§ **Your task**
Please list every restaurant that the Chattanooga trip report below names.

#### Page excerpt ####

Mooney Mountain Guides
Chattanooga has become one of our favorite places to recreate in the spring and fall seasons. Terry and I made plans early as we knew we would be ready to escape the wintry march weather of the northeast. This March has been especially brutal in NH with cold temps and stormy weather for much of the month.
Lucky for us our timing was right, we arrived in Chattanooga with a sunny and seasonably warm forecast for our five day trip. The T Wall for trad and the Foster Falls sport routes were on the hit list.
The Tennessee Wall is a perfect place to warm up the fingers, hands, and body on the wide variety of moderate steep jam cracks and corners which are usually capped by a roof of some sort. The area is also south facing and we were on a mission to seek out the sunshine.
Foster falls is another favorite area of mine. The long sandstone wall has a few hundred sport routes – the warm ups start in the 5. 9 and 5’10 range and then its on to the harder testy sport climbs. The Crime Buttress is one of our favorite areas with a bunch of 5.11 and up routes on the steep slightly overhanging wall.
Chattanooga – the city is mid sized with plenty to do. Yoga is plentiful – we found an excellent studio called the Yoga Landing that offers a great variety of classes. There are lots of hikers, runners, bikers, climbers around – you can tell this is one of the better outdoor designations in the south east. Restaurants – we found excellent places to eat such as Sluggos, the Boathouse, and Mojo Burritos.
If you are looking for a quick three or four day adventure – I would say put this place – Chattanooga on the list
Foster Falls – in springtime condition.
Terry – first lead on the season – Golden Locks 5.8!!!
Terry sorting out the gear and the hand jams on Passages another 5.8 gem at the T Wall.
The T Wall is a shared area – copy this info you are planning a trip.
High Point Climbing Gym – brand new in downtown Chattanooga. Indoor and outdoor walls and a large bouldering section. We did not climb here as the weather was to nice – we opted for the outdoor fun.
Side walk activities.

#### Material supplied ####

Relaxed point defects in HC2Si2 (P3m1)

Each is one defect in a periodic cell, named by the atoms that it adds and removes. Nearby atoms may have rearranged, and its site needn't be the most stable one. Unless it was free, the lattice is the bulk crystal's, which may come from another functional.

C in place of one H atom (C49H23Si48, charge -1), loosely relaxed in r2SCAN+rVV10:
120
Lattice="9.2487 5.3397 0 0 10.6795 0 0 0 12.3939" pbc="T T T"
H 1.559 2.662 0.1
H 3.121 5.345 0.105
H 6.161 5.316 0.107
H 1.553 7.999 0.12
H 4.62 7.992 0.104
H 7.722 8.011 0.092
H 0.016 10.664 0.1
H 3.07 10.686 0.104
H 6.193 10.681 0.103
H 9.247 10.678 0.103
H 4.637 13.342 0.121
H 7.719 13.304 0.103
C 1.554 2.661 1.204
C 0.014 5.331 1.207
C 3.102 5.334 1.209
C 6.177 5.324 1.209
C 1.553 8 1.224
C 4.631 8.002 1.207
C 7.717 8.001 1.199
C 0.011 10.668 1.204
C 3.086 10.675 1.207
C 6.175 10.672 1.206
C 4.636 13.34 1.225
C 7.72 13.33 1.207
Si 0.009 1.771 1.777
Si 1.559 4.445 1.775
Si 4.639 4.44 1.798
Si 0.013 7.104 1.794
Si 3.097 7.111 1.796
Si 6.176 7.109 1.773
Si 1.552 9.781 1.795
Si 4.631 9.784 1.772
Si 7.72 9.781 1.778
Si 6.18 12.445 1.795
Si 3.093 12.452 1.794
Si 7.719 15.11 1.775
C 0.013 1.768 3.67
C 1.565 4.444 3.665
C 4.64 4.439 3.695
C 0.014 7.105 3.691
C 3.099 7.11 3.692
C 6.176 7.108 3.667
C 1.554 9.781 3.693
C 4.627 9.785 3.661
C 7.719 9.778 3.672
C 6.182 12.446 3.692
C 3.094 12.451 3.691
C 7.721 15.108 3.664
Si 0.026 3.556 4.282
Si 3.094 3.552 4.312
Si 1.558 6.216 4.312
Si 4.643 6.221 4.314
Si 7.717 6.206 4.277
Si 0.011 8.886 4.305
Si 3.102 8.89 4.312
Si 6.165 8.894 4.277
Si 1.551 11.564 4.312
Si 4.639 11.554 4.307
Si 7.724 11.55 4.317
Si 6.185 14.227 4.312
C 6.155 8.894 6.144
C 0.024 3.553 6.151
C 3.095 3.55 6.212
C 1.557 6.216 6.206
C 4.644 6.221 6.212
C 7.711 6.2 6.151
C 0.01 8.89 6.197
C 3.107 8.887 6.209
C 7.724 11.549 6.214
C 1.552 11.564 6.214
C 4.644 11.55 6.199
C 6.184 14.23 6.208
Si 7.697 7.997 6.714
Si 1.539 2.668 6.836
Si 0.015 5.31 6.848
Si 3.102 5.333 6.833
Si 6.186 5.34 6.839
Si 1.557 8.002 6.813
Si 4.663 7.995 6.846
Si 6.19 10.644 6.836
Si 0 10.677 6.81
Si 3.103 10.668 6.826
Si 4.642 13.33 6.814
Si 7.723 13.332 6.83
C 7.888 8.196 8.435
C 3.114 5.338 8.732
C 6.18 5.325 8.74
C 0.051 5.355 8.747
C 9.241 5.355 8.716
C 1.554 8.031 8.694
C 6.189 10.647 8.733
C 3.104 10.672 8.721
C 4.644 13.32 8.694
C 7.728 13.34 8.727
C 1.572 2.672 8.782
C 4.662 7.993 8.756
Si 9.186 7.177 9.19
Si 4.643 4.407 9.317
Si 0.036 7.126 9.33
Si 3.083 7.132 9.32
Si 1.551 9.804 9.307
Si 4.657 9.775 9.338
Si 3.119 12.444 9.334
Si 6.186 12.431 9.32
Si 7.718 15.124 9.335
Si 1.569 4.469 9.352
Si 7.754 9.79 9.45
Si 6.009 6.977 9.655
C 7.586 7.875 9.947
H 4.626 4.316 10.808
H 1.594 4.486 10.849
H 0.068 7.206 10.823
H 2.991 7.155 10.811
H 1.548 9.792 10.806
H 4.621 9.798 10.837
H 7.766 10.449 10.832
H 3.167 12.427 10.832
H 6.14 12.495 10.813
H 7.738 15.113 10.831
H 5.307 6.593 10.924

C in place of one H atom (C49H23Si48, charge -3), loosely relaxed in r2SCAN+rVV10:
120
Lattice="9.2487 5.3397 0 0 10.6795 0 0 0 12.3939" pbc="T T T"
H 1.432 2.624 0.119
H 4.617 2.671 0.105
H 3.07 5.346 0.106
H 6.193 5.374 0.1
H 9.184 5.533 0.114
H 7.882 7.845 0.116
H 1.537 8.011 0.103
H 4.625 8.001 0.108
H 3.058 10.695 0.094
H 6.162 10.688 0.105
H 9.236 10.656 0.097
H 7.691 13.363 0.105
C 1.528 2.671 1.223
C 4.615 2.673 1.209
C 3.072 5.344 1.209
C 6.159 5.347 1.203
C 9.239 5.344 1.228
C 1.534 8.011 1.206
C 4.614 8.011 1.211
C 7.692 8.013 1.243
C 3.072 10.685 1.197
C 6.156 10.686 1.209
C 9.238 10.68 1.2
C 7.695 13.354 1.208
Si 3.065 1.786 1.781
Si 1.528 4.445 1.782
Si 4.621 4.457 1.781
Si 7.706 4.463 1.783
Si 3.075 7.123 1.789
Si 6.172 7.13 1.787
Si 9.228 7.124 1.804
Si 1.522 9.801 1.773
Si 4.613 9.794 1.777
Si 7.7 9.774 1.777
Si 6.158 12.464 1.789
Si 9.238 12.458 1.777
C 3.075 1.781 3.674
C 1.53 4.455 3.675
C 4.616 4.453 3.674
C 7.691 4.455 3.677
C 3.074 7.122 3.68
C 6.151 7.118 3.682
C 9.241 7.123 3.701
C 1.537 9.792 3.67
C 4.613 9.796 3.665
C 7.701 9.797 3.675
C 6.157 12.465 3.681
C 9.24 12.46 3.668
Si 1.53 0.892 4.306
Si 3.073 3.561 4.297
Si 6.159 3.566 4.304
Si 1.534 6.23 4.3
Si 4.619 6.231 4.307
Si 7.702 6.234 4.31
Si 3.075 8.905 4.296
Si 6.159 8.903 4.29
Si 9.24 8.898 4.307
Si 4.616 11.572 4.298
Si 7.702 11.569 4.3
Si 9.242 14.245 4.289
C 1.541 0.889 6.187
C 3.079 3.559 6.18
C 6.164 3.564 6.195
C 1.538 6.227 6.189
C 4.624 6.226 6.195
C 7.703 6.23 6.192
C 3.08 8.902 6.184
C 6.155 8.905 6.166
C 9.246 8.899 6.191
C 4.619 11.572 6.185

####
#### Material supplied ####

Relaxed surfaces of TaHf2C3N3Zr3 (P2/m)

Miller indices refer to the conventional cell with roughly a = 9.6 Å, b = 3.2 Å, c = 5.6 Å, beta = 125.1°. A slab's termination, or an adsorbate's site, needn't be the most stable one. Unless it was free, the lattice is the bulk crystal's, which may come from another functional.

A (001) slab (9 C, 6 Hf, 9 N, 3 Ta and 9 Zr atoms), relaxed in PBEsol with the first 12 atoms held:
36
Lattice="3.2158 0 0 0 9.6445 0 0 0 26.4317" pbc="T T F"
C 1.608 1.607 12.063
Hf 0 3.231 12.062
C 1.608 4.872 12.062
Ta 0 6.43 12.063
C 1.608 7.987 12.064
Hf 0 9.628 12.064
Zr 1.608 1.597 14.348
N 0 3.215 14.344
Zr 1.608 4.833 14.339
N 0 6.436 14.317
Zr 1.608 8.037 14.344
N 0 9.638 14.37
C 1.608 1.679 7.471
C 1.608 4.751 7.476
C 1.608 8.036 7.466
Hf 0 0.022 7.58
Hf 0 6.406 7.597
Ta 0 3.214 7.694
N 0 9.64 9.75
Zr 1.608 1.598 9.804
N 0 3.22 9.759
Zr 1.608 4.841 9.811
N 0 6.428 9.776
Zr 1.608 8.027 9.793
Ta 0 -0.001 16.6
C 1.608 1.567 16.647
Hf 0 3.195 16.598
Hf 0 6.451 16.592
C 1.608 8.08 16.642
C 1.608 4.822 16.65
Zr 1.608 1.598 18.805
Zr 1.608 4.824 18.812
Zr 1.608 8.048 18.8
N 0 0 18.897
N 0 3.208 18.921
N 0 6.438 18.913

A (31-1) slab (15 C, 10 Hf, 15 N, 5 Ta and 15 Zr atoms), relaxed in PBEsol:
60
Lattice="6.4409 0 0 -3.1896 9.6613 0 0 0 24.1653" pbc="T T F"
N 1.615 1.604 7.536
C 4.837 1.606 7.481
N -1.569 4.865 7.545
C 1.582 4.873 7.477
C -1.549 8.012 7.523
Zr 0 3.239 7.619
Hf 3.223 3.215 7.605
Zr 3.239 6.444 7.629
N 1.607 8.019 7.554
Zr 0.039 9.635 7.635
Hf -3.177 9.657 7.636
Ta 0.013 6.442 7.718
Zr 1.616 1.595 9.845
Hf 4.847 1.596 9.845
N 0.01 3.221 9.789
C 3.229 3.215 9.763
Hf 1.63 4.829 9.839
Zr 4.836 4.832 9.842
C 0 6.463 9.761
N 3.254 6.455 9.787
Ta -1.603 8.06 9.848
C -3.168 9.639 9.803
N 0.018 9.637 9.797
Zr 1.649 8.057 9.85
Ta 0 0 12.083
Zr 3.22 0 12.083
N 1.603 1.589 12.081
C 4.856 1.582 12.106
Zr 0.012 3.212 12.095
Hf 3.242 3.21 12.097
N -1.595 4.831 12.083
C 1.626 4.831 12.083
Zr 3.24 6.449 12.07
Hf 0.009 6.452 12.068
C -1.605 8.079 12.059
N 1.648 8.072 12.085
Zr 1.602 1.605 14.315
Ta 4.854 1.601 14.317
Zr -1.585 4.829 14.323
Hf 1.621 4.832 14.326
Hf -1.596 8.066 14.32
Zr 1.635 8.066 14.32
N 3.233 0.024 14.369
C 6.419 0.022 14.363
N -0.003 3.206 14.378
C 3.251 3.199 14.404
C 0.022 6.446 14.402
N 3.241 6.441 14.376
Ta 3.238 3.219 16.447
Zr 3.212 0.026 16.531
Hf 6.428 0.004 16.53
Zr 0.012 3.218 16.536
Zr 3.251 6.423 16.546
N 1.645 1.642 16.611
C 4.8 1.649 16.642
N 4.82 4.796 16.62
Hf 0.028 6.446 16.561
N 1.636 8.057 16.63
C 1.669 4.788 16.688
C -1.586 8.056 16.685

####
#### Material supplied ####

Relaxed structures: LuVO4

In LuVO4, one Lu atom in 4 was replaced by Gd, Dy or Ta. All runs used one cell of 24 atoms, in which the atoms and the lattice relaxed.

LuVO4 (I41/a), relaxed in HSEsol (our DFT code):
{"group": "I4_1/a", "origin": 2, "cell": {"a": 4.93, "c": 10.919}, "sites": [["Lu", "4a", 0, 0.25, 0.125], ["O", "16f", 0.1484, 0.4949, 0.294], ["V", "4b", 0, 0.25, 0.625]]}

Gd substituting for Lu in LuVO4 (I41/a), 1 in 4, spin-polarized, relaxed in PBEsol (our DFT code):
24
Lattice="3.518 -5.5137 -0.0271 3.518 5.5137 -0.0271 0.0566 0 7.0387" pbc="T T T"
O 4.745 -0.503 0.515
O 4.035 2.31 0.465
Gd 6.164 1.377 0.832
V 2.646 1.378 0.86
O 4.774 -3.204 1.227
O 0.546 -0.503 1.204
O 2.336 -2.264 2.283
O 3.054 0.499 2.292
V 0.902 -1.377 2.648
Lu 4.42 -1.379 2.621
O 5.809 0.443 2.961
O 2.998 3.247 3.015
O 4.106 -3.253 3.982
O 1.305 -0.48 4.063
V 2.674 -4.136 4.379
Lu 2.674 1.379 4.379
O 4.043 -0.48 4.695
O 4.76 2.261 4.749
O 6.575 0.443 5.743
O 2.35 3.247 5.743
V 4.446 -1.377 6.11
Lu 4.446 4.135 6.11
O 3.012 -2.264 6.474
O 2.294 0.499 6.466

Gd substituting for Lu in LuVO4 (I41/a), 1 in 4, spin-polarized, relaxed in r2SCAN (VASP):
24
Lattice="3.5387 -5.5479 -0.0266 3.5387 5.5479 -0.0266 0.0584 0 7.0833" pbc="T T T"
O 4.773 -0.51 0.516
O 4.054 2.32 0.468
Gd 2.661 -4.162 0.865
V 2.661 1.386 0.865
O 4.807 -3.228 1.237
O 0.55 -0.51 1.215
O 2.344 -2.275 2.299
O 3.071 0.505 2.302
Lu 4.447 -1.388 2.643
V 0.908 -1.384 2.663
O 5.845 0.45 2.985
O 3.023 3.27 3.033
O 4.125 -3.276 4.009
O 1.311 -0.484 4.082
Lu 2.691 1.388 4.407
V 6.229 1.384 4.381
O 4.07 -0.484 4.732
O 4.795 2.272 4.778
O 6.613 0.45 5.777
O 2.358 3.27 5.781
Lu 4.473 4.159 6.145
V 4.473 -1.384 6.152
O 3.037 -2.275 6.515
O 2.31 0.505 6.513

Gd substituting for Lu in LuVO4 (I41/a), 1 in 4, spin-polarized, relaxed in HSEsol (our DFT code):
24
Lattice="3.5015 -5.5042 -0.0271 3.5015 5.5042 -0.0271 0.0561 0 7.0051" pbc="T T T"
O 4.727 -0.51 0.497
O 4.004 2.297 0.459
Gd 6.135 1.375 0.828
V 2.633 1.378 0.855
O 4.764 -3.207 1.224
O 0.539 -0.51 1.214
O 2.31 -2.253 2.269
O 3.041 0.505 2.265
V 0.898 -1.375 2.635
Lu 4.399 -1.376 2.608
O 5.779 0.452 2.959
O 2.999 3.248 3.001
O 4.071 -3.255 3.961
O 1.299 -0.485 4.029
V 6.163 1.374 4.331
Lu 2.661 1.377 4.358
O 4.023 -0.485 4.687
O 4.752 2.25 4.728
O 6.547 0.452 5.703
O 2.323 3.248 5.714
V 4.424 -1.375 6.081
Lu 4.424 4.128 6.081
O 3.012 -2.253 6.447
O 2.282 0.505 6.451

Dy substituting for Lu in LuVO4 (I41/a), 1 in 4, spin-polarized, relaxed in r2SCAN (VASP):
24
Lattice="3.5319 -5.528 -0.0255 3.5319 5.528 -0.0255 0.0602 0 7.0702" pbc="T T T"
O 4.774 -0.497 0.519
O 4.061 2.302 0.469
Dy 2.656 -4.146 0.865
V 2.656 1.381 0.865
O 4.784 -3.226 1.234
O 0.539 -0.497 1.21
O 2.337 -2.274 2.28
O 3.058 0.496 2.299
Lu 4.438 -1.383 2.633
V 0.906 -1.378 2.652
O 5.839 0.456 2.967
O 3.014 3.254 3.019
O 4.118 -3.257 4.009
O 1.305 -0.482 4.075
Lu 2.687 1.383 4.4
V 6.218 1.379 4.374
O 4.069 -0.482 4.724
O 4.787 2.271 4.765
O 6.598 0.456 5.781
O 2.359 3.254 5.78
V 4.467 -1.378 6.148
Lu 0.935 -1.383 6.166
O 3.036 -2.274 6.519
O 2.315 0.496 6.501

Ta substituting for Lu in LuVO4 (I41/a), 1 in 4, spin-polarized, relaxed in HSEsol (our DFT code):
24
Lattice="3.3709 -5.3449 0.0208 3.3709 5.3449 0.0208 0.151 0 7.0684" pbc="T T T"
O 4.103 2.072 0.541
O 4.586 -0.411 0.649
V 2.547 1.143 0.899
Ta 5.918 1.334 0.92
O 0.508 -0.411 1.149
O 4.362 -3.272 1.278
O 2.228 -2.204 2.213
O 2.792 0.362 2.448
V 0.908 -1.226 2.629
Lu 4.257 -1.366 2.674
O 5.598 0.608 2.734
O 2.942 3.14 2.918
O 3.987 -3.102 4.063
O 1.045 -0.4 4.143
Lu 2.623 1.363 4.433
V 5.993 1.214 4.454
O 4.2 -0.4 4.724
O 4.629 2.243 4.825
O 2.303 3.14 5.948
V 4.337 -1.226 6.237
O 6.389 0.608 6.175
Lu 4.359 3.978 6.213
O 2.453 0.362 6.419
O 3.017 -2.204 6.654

####

§ **Solved exercise**
Sluggos, the Boathouse, Mojo Burritos